What the exercise asks: Find how many lines of the records below contain the word "type" and write that number by itself.

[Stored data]
__________________________________________________
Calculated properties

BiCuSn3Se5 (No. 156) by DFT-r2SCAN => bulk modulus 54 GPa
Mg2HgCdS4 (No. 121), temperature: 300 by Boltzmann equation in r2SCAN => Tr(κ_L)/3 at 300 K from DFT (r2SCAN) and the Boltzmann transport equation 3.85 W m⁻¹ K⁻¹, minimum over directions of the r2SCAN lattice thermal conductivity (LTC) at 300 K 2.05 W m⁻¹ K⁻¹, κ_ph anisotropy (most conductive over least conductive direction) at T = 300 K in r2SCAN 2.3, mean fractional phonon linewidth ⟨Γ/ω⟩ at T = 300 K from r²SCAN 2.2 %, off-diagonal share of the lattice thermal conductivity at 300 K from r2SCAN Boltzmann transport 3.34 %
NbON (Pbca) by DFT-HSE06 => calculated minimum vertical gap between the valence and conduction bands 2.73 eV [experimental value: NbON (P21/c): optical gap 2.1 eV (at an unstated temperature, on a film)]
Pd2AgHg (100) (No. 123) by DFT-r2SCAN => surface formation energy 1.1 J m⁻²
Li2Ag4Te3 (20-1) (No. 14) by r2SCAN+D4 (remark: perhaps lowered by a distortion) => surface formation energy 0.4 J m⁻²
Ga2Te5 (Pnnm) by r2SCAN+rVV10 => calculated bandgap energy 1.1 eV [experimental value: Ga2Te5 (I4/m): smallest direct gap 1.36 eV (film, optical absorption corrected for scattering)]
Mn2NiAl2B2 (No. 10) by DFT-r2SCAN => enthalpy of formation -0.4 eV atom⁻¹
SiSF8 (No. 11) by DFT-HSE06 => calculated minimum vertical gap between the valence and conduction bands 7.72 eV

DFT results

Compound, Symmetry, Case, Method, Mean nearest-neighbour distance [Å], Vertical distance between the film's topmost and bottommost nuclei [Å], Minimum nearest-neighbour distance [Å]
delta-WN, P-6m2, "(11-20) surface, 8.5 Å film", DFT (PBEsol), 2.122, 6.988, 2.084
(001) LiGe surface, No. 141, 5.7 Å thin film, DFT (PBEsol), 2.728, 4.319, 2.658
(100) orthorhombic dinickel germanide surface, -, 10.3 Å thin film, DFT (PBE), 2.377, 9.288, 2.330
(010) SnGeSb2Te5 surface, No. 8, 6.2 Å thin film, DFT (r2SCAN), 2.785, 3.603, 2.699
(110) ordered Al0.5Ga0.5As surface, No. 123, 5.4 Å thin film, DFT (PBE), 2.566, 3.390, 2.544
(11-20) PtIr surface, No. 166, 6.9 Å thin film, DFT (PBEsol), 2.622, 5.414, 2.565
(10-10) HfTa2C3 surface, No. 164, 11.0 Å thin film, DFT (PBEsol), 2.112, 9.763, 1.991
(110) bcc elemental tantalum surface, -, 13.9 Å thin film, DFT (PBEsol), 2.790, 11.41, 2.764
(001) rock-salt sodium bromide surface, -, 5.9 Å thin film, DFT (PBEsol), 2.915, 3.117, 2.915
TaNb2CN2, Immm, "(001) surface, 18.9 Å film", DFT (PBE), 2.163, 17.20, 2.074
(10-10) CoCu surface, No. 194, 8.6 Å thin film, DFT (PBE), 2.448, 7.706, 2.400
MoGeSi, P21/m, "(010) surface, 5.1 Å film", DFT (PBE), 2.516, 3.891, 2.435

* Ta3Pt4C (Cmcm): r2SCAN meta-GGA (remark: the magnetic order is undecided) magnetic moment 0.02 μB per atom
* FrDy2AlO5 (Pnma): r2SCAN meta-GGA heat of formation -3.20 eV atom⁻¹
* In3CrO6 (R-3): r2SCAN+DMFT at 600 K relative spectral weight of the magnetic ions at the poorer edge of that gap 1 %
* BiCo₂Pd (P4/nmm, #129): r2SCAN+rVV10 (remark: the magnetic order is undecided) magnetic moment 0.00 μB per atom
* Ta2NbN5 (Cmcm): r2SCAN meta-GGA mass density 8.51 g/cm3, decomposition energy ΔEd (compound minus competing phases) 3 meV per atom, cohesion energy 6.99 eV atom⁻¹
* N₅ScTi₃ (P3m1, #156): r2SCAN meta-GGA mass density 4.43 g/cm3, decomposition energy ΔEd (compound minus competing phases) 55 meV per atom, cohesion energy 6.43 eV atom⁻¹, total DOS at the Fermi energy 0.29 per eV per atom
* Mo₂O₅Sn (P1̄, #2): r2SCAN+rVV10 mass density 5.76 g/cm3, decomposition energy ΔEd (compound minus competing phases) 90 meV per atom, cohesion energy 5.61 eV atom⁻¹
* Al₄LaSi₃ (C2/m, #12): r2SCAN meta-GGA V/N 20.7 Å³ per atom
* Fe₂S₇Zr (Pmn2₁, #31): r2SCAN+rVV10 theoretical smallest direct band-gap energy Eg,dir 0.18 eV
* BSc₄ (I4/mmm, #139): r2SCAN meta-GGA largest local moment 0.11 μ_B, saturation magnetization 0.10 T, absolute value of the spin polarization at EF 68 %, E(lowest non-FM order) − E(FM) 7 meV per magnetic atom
__________________________________________________
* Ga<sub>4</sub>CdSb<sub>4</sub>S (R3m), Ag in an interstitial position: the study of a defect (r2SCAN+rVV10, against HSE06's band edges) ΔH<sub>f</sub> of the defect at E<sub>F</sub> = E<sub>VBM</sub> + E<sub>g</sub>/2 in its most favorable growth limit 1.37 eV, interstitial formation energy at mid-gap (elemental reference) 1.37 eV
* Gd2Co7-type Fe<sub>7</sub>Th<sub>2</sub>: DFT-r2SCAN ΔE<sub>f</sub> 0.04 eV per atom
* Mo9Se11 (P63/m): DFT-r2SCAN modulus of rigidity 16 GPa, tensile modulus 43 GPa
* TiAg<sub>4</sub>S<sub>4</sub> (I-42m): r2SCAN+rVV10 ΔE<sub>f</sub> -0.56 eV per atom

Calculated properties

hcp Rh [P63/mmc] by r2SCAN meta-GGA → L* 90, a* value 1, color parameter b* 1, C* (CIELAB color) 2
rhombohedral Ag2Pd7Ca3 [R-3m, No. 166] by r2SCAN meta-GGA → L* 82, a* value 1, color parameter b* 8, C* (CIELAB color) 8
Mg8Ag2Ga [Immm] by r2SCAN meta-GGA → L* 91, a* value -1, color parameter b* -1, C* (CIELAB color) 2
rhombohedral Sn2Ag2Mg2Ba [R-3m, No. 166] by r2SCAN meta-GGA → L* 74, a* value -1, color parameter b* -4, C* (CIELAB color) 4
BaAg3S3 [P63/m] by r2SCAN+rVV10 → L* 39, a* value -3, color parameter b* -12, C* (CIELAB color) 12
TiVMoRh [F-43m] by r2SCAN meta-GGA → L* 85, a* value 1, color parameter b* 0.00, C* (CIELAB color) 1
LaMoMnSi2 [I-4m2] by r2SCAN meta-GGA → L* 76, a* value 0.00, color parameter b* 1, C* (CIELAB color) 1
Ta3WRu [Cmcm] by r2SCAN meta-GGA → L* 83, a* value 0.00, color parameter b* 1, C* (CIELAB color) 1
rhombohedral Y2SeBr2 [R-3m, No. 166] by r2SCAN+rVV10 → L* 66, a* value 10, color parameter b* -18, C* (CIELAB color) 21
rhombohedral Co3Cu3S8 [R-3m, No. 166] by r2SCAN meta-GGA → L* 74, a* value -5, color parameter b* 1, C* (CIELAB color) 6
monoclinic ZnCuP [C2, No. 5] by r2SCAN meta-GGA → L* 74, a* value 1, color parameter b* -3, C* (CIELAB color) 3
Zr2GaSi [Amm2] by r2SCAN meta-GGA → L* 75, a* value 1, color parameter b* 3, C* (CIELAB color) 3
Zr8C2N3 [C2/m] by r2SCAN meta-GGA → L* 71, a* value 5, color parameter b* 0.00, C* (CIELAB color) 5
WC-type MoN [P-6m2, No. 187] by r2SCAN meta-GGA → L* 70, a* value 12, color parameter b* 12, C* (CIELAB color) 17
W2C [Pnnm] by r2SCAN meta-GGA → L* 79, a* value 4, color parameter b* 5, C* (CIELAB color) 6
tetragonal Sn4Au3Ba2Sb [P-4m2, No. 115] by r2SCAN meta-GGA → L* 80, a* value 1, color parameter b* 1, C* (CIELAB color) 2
__________________________________________________
Written solution: 2